A heuristic method for the comparison of related structures

Abstract

By extending a technique for testing the difference between two dependent correlations developed by Wolfe, a strategy is proposed in a more general matrix context for evaluating a variety of data analysis schemes that are supposed to clarify the structure underlying a set of proximity measures. In the applications considered, a data analysis scheme is assumed to reconstruct in matrix form the given data set (represented as a proximity matrix) based on some specific model or procedure. Thus, an evaluation of the adequacy of reconstruction can be developed by comparing matrices, one containing the original proximities and the second containing the reconstructed values.
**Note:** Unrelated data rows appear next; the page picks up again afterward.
Relaxed structures from a DFT study of these cases:
- an O vacancy near the interface of amorphous HfO2 on amorphous InGaZn4O7
- an O vacancy with added N near the interface of amorphous HfO2 on amorphous InGaZn4O7

They can include metastable forms and reference structures, such as a clean host or a free molecule. Learned potentials proposed many of the starting structures, and made any amorphous part.

A periodic cell (Ga11Hf40In11NO156Zn44, net moment 1 μB), relaxed in r2SCAN:
263
Lattice="11 0 0 0 11 0 0 0 26.5684" pbc="T T T"
O 4.374 8.616 0.151
O 10.936 7.113 0.557
O 2.938 6.476 0.671
In 1.454 2.509 0.854
O 6.764 8.969 0.916
O 9.706 9.494 0.874
Zn 7.332 7.109 1.12
Zn 0.148 10.778 1.062
O 6.168 5.548 1.322
Zn 5.898 1.792 1.426
O 1.275 4.473 1.485
Zn 2.849 8.364 1.464
O 1.85 9.96 1.51
O 5.159 10.979 1.528
In 7.982 10.511 1.587
O 10.849 1.567 2.033
Zn 4.42 6.02 1.972
Zn 3.317 0.06 2.16
Zn 10.163 7.929 2.181
O 7.794 1.44 2.324
O 2.62 1.861 2.48
Zn 5.531 9.143 2.509
O 5.402 3.238 2.583
O 8.899 4.127 2.681
Zn 6.924 4.368 2.699
Ga 9.294 2.361 2.783
O 8.421 7.259 2.787
O 4.235 7.802 2.883
Zn 1.471 5.18 3.224
O 3.451 5.421 3.615
O 7.045 9.956 3.579
Zn 0.983 1.846 3.72
In 3.735 3.216 3.737
O 0.116 6.517 3.652
O 10.258 9.184 3.909
O 3.996 10.589 4.012
In 9.048 5.715 4.124
Zn 5.796 0.251 4.373
O 1.721 3.529 4.447
O 9.962 1.887 4.522
Zn 8.21 8.694 4.451
O 7.094 4.891 4.623
Ga 3.622 7.049 4.61
O 2.195 8.362 4.576
Zn 10.144 10.948 4.721
Ga 0.406 7.968 4.764
O 5.033 2.07 5.033
O 1.275 0.305 5.094
Ga 2.744 10.04 5.169
Zn 6.37 3.373 5.472
O 8.283 7.207 5.672
O 5.057 7.39 5.713
Zn 1.056 4.702 5.918
O 10.058 4.974 5.865
Zn 9.572 3.081 6.109
Zn 6.537 6.155 6.097
O 8.902 10.405 6.107
O 2.39 6.106 6.261
O 6.021 10.858 6.376
Ga 1.191 1.367 6.639
O 0.1 7.95 6.572
O 7.777 2.436 6.732
Zn 5.378 8.998 6.734
Zn 4.686 1.309 6.767
Ga 7.697 0.518 6.937
O 0.471 3.012 6.928
O 5.362 4.517 6.875
O 3.311 9.506 6.882
In 9.478 6.59 7.328
O 2.862 1.146 7.397
Zn 10.213 9.584 7.365
Zn 3.723 5.315 7.472
Zn 2.001 7.681 7.544
O 0.105 0.323 7.705
O 7.642 5.54 7.967
O 6.362 8.358 8.337
In 6.6 3.666 8.41
O 5.247 2.033 8.496
Ga 2.68 10.477 8.462
Zn 0.658 3.908 8.717
O 10.697 5.588 8.736
O 9.411 8.41 8.744
O 7.711 0.293 8.75
O 3.505 6.916 8.833
O 1.467 9.113 8.824
O 2.623 4.162 8.876
Zn 3.333 2.375 9.203
Ga 0.254 0.948 9.441
Zn 4.649 8.374 9.435
Zn 5.749 0.576 9.644
In 6.757 6.474 9.603
O 4.21 10.267 9.59
O 2.058 0.796 9.83
O 10.694 2.622 9.812
In 7.714 9.368 9.786
O 5.365 4.908 10.02
In 10.955 8.966 10.302
Zn 8.289 1.372 10.425
O 7.393 3.14 10.4
In 3.31 5.527 10.436
O 10.117 10.905 10.386
Ga 10.304 5.937 10.476
O 6.062 8.01 10.846
O 8.448 6.139 10.88
O 4.111 2.096 11.027
O 6.917 0.006 11.101
O 0.562 7.138 11.051
Zn 5.598 3.369 11.352
O 8.94 8.892 11.484
In 3.333 10.99 11.527
Zn 8.442 4.285 11.635
O 10.441 4.571 11.725
Zn 10.795 2.645 11.77
O 1.587 9.803 11.914
O 2.325 4.59 12.059
O 3.713 6.901 12.083
Zn 2.064 7.958 12.167
Zn 9.415 10.646 12.245
O 9.103 1.625 12.291
Zn 2.777 2.669 12.383
Zn 8.287 7.425 12.536
Ga 5.168 7.955 12.556
O 4.715 9.742 12.577
O 1.048 1.812 12.945
Zn 6.378 10.787 12.945
Zn 0.629 5.389 13.12
O 5.17 4.018 13.154
O 6.538 7.041 13.408
O 3.735 0.939 13.457
O 8.21 4.122 13.564
Zn 3.508 5.118 13.607
Zn 1.036 10.835 13.672
O 6.561 1.622 13.782
O 1.384 7.128 13.767
Ga 8.287 2.287 13.862
Zn 6.493 5.107 13.949
O 9.474 6.734 13.911
O 10.19 9.975 13.877
Zn 10.742 8.123 14.327
O 7.146 9.595 14.297
O 2.997 3.204 14.38
N 10.937 4.269 14.615
Zn 4.073 10.263 14.601
Hf 4.832 2.236 14.685
O 4.509 8.213 14.728
O 2.182 9.708 14.869
Hf 1.201 2.633 14.972
O 9.298 1.518 15.187
Hf 9.227 5.329 15.361
O 3.098 5.749 15.422
Hf 2.57 7.71 15.419
Hf 8.731 10.328 15.385
Hf 6.482 7.861 15.535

Possible applications in multidimensional scaling, clustering, and related contexts are emphasized using four broad categories: (a) Given two different reconstructions based on a single data set, does either represent the data significantly better than the other? (b) Given two reconstructions based on a single data set using two different procedures (or possibly, two distinct data sets and a common method), is either reconstruction significantly closer to a particular theoretical structure that is assumed to underlie the data (where the latter is also represented in matrix form)? (c) Given two theoretical structures and one reconstruction based on a single data set, does either represent the reconstruction better than the other? (d) Given a single reconstruction based on one data set, is the information present in the data accounted for satisfactorily by the reconstruction? In all cases, these tasks can be approached by a nonparametric procedure that assesses the similarity in pattern between two appropriately defined matrices. The latter are obtained from the original data, the reconstructions, and/or the theoretical structures. Finally, two numerical examples are given to illustrate the more general discussion.